Using the blog post on the renga by state poets laureate, answer these questions briefly.
1. In which city and state did the conference organized by Caryn Mirriam-Goldberg take place?
2. Which word does Kathleen Flenniken pick up for her section?
3. Which press published the print version of the entire renga?

Passage shown –
↓↓↓

Saturday, February 16, 2013

36 State Poets Laureate Write THE WORLD KEEPS TURNING TO LIGHT

Poets laureate of the United States have no formal connection, yet they continue to find ways to meet. Fall of 2011, a gaggle of state poets laureate met in Lawrence, Kansas, at a conference organized by Caryn Mirriam-Goldberg. She then edited this national collection of poems that contribute to a renga, or “linked poem.” The Academy of American Poets defines the form:

Renga, meaning "linked poem," began over seven hundred years ago in Japan to encourage the collaborative composition of poems. Poets worked in pairs or small groups, taking turns composing the alternating three-line and two-line stanzas. Linked together, renga were often hundreds of lines long.”

This group renga contains 36 parts, each by a different state poet laureate or former poet laureate. The title comes from Katharine Coles: “…Loving the view/Is still a luxury. The moon rises./The world keeps turning into light.” Here is the laureate of Alaska Peggy Shumaker’s section, used with permission

Blue light has slipped back
between paper birches, bold
shadows returning.

Long days of long, dark season
without scent. Nearly over.

Moose scoop thigh-deep snow
off bent-flat willows. So still
this river of ice

creaky and stiff, soon to break.
Liquid again, river song.

 Samuel Green, of Washington, wrote this for his last image before Shumaker: “At dusk crows return/from the day’s unconcern, flakes/of pepper spilled on/ grey sky.” He continues to conclude his section, but note how the sky and light and darkness continued from Green’s section into Shumaker’s. After Shumaker’s section the next poet, Kathleen Flenniken, picks up the word “scoop” for her section, as she describes “Children in floppy coats prepare/to be scooped up and lugged home.” A mountain is in this section, continuing the theme of natural settings.

J. Kates describes the book and its form this way: “Every poem is a conversation with other poems, some more explicitly than others. This version of the Japanese conversational tradition, the renga, rings with the give-and-take of three dozen lively voices, laureates, in the best sense of the word, using their verse to commemorate and celebrate in our name.”

Negative Capability Press published the print version of the entire renga Jan., 2013. They are at 36 Ridgelawn  Dr. East, Mobile, AL 36608. Publisher is Alabama poet laureate Sue B. Walker.

↑↑↑

Data extract –
↓↓↓

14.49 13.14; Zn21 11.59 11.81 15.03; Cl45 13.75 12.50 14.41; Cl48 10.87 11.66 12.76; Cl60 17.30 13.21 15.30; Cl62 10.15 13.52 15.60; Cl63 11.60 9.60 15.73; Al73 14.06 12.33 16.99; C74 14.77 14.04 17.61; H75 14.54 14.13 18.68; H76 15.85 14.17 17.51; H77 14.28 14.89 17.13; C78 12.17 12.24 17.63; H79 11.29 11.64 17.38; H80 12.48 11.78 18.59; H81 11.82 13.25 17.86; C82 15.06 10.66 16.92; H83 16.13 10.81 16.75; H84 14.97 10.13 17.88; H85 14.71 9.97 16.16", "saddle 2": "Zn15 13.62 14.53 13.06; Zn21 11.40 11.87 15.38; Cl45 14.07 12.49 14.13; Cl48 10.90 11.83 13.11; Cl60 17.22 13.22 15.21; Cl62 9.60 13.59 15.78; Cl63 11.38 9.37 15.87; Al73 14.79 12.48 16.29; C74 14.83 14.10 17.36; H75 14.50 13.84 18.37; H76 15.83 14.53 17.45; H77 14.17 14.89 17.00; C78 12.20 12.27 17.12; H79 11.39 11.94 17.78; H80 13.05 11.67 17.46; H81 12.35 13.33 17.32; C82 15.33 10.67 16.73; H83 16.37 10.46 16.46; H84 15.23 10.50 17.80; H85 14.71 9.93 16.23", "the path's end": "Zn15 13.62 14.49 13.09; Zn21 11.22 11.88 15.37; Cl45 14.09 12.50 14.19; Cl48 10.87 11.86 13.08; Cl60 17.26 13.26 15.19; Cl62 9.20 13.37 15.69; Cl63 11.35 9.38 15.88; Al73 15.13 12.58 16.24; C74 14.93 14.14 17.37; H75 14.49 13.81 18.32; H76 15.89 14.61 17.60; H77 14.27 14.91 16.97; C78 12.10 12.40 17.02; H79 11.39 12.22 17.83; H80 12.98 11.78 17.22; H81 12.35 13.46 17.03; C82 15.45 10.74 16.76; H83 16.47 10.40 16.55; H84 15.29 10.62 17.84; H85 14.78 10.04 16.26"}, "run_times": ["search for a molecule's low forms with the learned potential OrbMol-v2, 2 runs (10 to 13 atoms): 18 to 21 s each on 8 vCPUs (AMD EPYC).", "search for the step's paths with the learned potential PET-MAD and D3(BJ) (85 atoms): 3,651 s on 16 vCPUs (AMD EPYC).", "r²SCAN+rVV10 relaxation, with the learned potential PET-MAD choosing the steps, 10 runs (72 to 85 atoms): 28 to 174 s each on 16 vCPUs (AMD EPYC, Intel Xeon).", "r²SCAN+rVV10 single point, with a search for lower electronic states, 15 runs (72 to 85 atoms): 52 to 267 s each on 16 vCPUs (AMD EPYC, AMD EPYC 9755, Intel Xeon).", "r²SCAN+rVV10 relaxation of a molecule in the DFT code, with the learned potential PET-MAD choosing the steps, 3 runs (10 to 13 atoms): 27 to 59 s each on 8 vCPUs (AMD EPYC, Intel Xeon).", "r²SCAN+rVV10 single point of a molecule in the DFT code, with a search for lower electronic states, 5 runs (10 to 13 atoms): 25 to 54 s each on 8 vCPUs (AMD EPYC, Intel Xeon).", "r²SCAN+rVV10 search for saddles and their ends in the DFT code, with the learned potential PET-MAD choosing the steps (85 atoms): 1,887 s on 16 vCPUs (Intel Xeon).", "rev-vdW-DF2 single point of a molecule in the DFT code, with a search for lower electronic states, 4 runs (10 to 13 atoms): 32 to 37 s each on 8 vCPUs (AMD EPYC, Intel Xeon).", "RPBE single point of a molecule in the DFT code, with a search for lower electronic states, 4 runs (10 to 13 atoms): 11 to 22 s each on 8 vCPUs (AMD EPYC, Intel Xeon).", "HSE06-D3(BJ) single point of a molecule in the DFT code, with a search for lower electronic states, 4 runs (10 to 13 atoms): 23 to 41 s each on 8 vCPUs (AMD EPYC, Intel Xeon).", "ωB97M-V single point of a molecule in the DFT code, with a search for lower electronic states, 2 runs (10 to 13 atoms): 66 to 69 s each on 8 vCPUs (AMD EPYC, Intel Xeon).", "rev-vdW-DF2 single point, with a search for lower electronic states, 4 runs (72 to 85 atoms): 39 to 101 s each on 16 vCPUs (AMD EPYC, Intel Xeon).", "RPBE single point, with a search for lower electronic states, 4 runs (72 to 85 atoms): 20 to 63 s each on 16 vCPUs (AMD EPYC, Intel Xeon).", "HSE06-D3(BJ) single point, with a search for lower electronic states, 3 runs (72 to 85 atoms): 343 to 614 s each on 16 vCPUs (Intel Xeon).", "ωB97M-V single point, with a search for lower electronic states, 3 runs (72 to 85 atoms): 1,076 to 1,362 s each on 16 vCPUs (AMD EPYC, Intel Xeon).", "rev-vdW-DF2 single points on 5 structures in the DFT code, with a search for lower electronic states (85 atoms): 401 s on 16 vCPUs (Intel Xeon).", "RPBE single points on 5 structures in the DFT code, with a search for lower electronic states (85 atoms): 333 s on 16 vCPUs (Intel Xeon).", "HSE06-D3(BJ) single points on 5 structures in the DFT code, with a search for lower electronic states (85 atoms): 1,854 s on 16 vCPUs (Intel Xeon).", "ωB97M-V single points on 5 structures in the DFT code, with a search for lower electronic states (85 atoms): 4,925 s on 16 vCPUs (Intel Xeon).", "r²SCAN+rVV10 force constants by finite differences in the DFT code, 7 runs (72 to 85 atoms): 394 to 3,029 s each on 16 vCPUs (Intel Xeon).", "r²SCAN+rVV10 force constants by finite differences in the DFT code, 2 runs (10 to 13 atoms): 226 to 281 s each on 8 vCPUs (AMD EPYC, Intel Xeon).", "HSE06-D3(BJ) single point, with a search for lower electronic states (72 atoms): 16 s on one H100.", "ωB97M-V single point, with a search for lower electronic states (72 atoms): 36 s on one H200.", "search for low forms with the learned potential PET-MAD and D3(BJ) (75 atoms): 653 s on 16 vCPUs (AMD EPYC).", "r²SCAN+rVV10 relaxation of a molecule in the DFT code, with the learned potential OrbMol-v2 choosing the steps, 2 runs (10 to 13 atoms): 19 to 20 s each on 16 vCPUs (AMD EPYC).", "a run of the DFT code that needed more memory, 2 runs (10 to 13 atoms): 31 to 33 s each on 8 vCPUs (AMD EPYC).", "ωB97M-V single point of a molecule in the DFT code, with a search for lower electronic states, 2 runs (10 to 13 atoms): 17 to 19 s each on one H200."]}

↑↑↑

Exercise output –
1. Lawrence, Kansas
2. "Scoop"
3. Negative Capability Press